I was grinding on a grant application at Fox Point Library yesterday afternoon and pondering the question, “What is your best practice?” Why not ask one of our intelligent student leaders, Brandon, who just happened to be on the other side of the magazine rack working on a video?

“When people are looking from the outside in,” Brandon continued, “they see the tools and equipment (vinyl cutters, heat presses, laser cutters, sewing machines) and they think that’s where the true power lies. I believe it comes from students learning how to use the equipment to be able to change the environments in their communities with the equipment and tools. The opportunity comes from not only learning the specific technicality and being able to think in the technical sense, but it also comes in the creative sense…Confidence is a big part of it too. Once you are able to take charge of your learning, take charge of the environment you are more likely to take charge in different environments and of different opportunities.”

Opportunity is a powerful. And I would argue a well-lived life is a collection of well-utilized opportunities. Not all of them work out, but we make our plays and let the chips fall where they may.

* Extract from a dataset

crystal; space group; system; method; remark; result
diamond (carbon); -; point defect Co_i, defect charge -1, carrier-phonon scattering not included; r2SCAN + T-matrix and Boltzmann transport; this method missed its lab check on dopants that give free carriers; "number density of defects degrading the 300 K lattice thermal conductivity by 10% 9.4e+17 per cm³; number density of defects degrading the 300 K lattice thermal conductivity by 50% 1.2e+19 per cm³"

Many of FabNewport’s first experiences with children are simple prompts which engage kids to connect with their creativity and imagination. Prior to seeing Brandon at Fox Point yesterday I brought the prototyping cart (wood scraps, pipe cleaners, tape, scissors, rubber bands, scrap paper) to a 4th grade English Language Learner class at the Reservoir Public School in Providence. I explained to the kids they will have the opportunity to make anything they want to in response to the prompt, “What is your super power?” They lit up and fashioned tickle machines, automatic tree decorators, super wagons, magic birds and more. It was a joyful hour. With a simple prompt the barrier of entry is low while the opportunity for exploration is high. My time with the kids cut into the art teachers time but she hung out and noticed a young woman who was engaged. “Kudos to you,” she said, “I have a hard time getting her to do anything.” Sometimes less is more.